I can’t remember who said it, but the best answer I’ve ever heard to the “who would you like to be” question was a guy who said he’d like to be Mickey Mantle in the 1950s in New York City on a Saturday night. You might be stunned to find out big-league ballplayers like to go out at night, but it’s been known to happen and there’s no better city for going out than New York.
The Royals play the Cardinals at home on a Sunday, fly to the Big Apple that night and play a 12:05 day game Monday. And a Monday day game means Monday night is free. If some of the Boys in Blue look like they’re dragging on Monday afternoon or Tuesday night, you might know why.
▪ Cincinnati Reds (at home, May 19-20): The Reds are in the middle of the pack when it comes to team ERA, but still have more quality starts than the Royals. If that trend continues, the Cincinnati starters might go deeper in the game, but the Royals’ bullpen could spell the difference. One of the reasons the Royals don’t have so many quality starts is the excellence of their bullpen; Ned Yost doesn’t hesitate to go to them in the middle innings with the game on the line.
▪ St. Louis Cardinals (at home, May 22-24): The Cards are one of the top teams in team batting average but near the bottom in home runs — and those stats shouldn’t change much when St. Louis plays in Kauffman Stadium. A hard place to hit home runs, but a spacious park that allows a lot of base hits to fall. Much like Cabrera and Detroit, don’t let Matt Holliday beat you; when it matters, work around him.

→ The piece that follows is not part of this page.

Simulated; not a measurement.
{"formula": "Lu4Zr3O12", "space_group": "P1", "property": "point defect", "of": {"defect": "interstitial Zr"}, "method": {"name": "HSE06 supercell at one k-point, with the atoms held where r²SCAN left them after a search in PBEsol, and corrected for its size", "program": "VASP 6.6.1, with our DFT code for the band gap and the permittivities, and pydefect 0.10.1 for the correction"}, "notes": ["Charges from +4 to −2 were calculated, in a supercell of 76 atoms whose images lie 9.6 Å apart. There, at one mean-value k-point, away from Γ, VASP relaxed 18 defect structures with PBEsol, and then, with r²SCAN, the best at each charge that the defect held. A relaxation stops, often at its first step in the second functional, once it is predicted to gain under 4 meV more in the first or 8 meV in the second, and that gain is counted. One that runs out of steps may have up to 50 meV left. The size correction (after Kumagai and Oba) uses a static permittivity of 19 to 23 by axis.", "Where Zr has a partly filled d or f shell, its levels are less sure, since its structures and spins come from semilocal functionals, and a hybrid too can misplace such a shell.", "Each charge's spin was chosen at a k-point that splits degenerate levels, and in PBEsol unless another came close there, so a higher one may be the true one. Only its likeliest places were calculated, so a lower one may have been missed. Only the nearest neighbours are listed, so longer bonds may be left out.", "The remaining notes are on the crystal's structure and ground state.", "The gap in r²SCAN is typically 20 to 30% too narrow, by our tests."], "caution": "Some of these results are doubtful; see the notes after them.", "values": {"host_band_gap_eV": 5.95, "stable_charges": [4, 3, 2, 1, 0, -1], "transition_levels": [{"charges": "+4/+3", "above_valence_band_eV": 3.68, "below_conduction_band_eV": 2.27}, {"charges": "+3/+2", "above_valence_band_eV": 3.94, "below_conduction_band_eV": 2.02}, {"charges": "+2/+1", "above_valence_band_eV": 4.32, "below_conduction_band_eV": 1.63}, {"charges": "+1/0", "above_valence_band_eV": 4.69, "below_conduction_band_eV": 1.26}, {"charges": "0/-1", "above_valence_band_eV": 4.95, "below_conduction_band_eV": 1.01}]}, "structure": {"cell": {"a": 6.299, "b": 6.316, "c": 6.323, "alpha": 99.11, "beta": 99.59, "gamma": 99.35}, "sites": [["Lu", "1a", 0, 0, 0], ["Lu", "1a", 0.0888, 0.5499, 0.2497], ["Lu", "1a", 0.5334, 0.2961, 0.1751], ["Lu", "1a", 0.7014, 0.8251, 0.469], ["Zr", "1a", 0.2505, 0.0791, 0.5487], ["Zr", "1a", 0.3924, 0.6916, 0.8607], ["Zr", "1a", 0.7807, 0.3843, 0.7216], ["O", "1a", 0.0733, 0.5954, 0.9026], ["O", "1a", 0.2138, 0.256, 0.2942], ["O", "1a", 0.3155, 0.7618, 0.544], ["O", "1a", 0.3358, 0.0069, 0.9359], ["O", "1a", 0.4482, 0.3698, 0.7642], ["O", "1a", 0.4697, 0.6304, 0.1752], ["O", "1a", 0.5707, 0.1211, 0.4586], ["O", "1a", 0.7136, 0.7542, 0.8036], ["O", "1a", 0.817, 0.5025, 0.442], ["O", "1a", 0.8163, 0.2733, 0.0268], ["O", "1a", 0.9744, 0.125, 0.6782], ["O", "1a", 0.9806, 0.8699, 0.2945]], "relaxed_in": "r²SCAN", "starting_structure": "a guess, made by putting other elements into another crystal's structure, and relaxing or resizing it with learned potentials"}, "ground_state": {"method": "r²SCAN", "program": "our DFT code", "energy_above_hull_meV_per_atom": 0, "magnetic_order": "none"}, "notes_on_the_results": {"notes": ["VASP then ran HSE06 on six of the defect's structures and on the perfect cell, with the atoms held. Those are the states that were stable in r²SCAN or might become so, with any other spin that lay lowest in PBEsol but that neither of the two could hold, and the hybrid hasn't tested any other charge. The valence-band top is the perfect cell's highest level, moved by r²SCAN's step from its k-point to the true top, and the gap of 6.0 eV is HSE06's by our DFT code.", "As the Fermi level rises through the gap, the defect's charge goes from +4 to +3, then +2, then +1, then 0, then −1. (+4/+3) lies 3.68 eV above the valence-band top and 2.27 eV below the conduction-band bottom. (+3/+2) lies 3.94 eV above the valence-band top and 2.02 eV below the conduction-band bottom. (+2/+1) lies 4.32 eV above the valence-band top and 1.63 eV below the conduction-band bottom. (+1/0) lies 4.69 eV above the valence-band top and 1.26 eV below the conduction-band bottom. (0/−1) lies 4.95 eV above the valence-band top and 1.01 eV below the conduction-band bottom.", "Counting from the valence-band top, the study from r²SCAN's energies, in the same gap, has (+4/+3) at 3.62 eV; (+3/+2) at 3.84 eV; (+2/+1) at 4.23 eV; (+1/0) at 4.56 eV; (0/−1) at 4.84 eV.", "At a charge of +4, it has 6 O at 2.04 to 2.08 Å. At a charge of +3, with one unpaired electron and 80% of the atoms' spin on two Zr, it has 6 O at 2.07 to 2.14 Å. At a charge of +2, with two unpaired electrons and 50% of the atoms' spin on one Zr, it has 6 O at 2.12 to 2.19 Å. At a charge of +1, with one unpaired electron and 71% of the atoms' spin on two Zr, it has 6 O at 2.14 to 2.23 Å. At a charge of 0, it has 6 O at 2.16 to 2.25 Å.", "HSE06 often makes so wide a gap too narrow, by a few tenths of an eV or, in the widest, by over 2 eV, so levels may lie further from one edge or both than is given, and one just inside the true gap may be missed.", "Another form of this crystal is 2 meV per atom lower, so this one may be unstable to a distortion that this supercell can't hold."], "on_the_method": {"known_error": "This sort of defect wasn't checked systematically, but donors' levels deeper than 0.1 eV were 0.3 eV from measured ones on average, and anion vacancies' 0.5 eV."}}, "run_times": {"this_property": ["Our DFT code, r²SCAN single point (19 atoms, 48 k-points): 23 s on 4 vCPUs (AMD EPYC).", "Our DFT code, HSE06 single point with band energies (19 atoms, 3×3×3 k-mesh, bands at 9 k-points): 3.9 min on 16 vCPUs (AMD EPYC).", "Our DFT code, r²SCAN single point with band energies (19 atoms, 100 k-points, bands at 4 k-points): 18 s on 16 vCPUs (AMD EPYC).", "Our DFT code, r²SCAN DFPT Γ-point phonons, permittivity and Born charges with their ground state (19 atoms, 48 k-points, further k-points of its own for the field's response): 88 s on 16 vCPUs (AMD EPYC).", "pydefect, finite-size charge corrections, 26 runs: 2 to 3 s each on 4 vCPUs, summing to 60 s.", "Its runs, timed or not, include those on the perfect crystal, and the semilocal search for the defect's structures."]}}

▪ Chicago Cubs (at Chicago, May 29-31): OK, so that means National League rules and pitchers hit. So the Royals are going to have to figure out what they want to do with DH Kendrys Morales. He’s currently hitting over .300 — but so is Eric Hosmer. If you want Morales in the lineup, first base is probably where he’d play and then Hosmer might go to right field. If Morales is not in the lineup, he would be a nice bat off the bench. And finally, check the flags: if the wind is blowing in, Wrigley can be a pitcher’s park; if the wind is blowing out, it might be a slugfest.